◆ **Exercise objective**: All that should come back is the lines of the data below from the one containing "Answer: volume per atom 15.7 Å^3/atom" to the one containing "Answer: volume per atom 31.3 Å^3/atom", inclusive, exactly as they stand.

[Collected data entries]
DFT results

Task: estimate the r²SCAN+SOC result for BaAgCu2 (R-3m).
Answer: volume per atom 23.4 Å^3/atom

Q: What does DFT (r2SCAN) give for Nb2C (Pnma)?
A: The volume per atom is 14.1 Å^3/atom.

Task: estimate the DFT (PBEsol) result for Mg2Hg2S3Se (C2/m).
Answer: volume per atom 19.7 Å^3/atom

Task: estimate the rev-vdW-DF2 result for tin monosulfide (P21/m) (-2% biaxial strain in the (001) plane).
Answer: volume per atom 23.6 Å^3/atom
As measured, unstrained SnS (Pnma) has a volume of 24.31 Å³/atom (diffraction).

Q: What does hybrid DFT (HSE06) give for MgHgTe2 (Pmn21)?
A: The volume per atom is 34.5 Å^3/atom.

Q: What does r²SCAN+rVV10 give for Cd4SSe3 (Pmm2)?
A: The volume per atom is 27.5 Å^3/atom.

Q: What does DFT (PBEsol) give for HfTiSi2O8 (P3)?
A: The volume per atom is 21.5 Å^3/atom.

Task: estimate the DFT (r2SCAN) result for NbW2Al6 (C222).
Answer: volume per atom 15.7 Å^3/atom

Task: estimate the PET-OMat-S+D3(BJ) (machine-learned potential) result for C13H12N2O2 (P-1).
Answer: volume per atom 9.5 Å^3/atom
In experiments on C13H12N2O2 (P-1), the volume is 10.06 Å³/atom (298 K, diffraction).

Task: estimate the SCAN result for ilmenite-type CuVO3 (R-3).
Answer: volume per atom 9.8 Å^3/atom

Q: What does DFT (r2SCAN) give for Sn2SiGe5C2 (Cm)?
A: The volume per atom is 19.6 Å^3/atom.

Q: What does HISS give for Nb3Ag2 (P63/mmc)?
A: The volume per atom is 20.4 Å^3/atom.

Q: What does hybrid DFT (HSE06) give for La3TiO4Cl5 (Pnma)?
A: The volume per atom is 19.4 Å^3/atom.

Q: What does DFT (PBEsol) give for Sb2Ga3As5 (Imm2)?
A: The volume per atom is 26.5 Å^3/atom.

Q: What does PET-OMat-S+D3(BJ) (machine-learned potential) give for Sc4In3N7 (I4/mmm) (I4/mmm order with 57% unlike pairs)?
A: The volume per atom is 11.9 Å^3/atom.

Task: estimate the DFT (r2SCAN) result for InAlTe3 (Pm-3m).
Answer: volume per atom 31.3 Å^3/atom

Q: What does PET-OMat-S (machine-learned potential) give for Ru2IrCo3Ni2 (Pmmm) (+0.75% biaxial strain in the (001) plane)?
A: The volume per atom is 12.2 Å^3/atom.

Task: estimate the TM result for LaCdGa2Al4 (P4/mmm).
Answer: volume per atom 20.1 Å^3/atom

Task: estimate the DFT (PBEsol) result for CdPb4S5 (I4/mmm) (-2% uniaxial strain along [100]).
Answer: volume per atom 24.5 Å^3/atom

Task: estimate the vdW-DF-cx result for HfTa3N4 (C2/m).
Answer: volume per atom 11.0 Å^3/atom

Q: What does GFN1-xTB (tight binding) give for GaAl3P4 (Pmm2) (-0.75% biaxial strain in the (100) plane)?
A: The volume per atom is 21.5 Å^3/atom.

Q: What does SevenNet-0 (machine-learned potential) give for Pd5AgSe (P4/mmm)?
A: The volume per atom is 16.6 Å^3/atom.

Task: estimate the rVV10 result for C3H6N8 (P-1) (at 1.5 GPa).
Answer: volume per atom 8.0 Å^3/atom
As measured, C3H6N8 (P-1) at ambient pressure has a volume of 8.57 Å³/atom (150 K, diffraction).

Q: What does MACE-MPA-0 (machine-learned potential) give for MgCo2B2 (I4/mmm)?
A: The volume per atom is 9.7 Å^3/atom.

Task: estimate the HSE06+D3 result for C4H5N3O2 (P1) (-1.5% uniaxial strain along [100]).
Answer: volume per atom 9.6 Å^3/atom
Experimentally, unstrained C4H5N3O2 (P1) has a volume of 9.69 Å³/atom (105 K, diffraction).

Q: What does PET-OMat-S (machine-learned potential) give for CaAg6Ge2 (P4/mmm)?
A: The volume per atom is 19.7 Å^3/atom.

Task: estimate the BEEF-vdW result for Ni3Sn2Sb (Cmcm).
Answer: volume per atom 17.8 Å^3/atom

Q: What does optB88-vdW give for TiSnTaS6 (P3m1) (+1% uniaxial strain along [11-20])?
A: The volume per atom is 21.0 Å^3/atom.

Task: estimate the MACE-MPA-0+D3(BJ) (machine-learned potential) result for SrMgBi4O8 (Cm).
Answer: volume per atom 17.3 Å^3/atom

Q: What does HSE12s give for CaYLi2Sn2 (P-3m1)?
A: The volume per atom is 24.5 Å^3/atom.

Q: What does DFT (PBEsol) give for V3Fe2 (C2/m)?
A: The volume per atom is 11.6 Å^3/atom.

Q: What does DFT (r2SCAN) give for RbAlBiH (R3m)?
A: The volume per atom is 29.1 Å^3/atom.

◆ **Reply to the exercise**:
Answer: volume per atom 15.7 Å^3/atom

Task: estimate the PET-OMat-S+D3(BJ) (machine-learned potential) result for C13H12N2O2 (P-1).
Answer: volume per atom 9.5 Å^3/atom
In experiments on C13H12N2O2 (P-1), the volume is 10.06 Å³/atom (298 K, diffraction).

Task: estimate the SCAN result for ilmenite-type CuVO3 (R-3).
Answer: volume per atom 9.8 Å^3/atom

Q: What does DFT (r2SCAN) give for Sn2SiGe5C2 (Cm)?
A: The volume per atom is 19.6 Å^3/atom.

Q: What does HISS give for Nb3Ag2 (P63/mmc)?
A: The volume per atom is 20.4 Å^3/atom.

Q: What does hybrid DFT (HSE06) give for La3TiO4Cl5 (Pnma)?
A: The volume per atom is 19.4 Å^3/atom.

Q: What does DFT (PBEsol) give for Sb2Ga3As5 (Imm2)?
A: The volume per atom is 26.5 Å^3/atom.

Q: What does PET-OMat-S+D3(BJ) (machine-learned potential) give for Sc4In3N7 (I4/mmm) (I4/mmm order with 57% unlike pairs)?
A: The volume per atom is 11.9 Å^3/atom.

Task: estimate the DFT (r2SCAN) result for InAlTe3 (Pm-3m).
Answer: volume per atom 31.3 Å^3/atom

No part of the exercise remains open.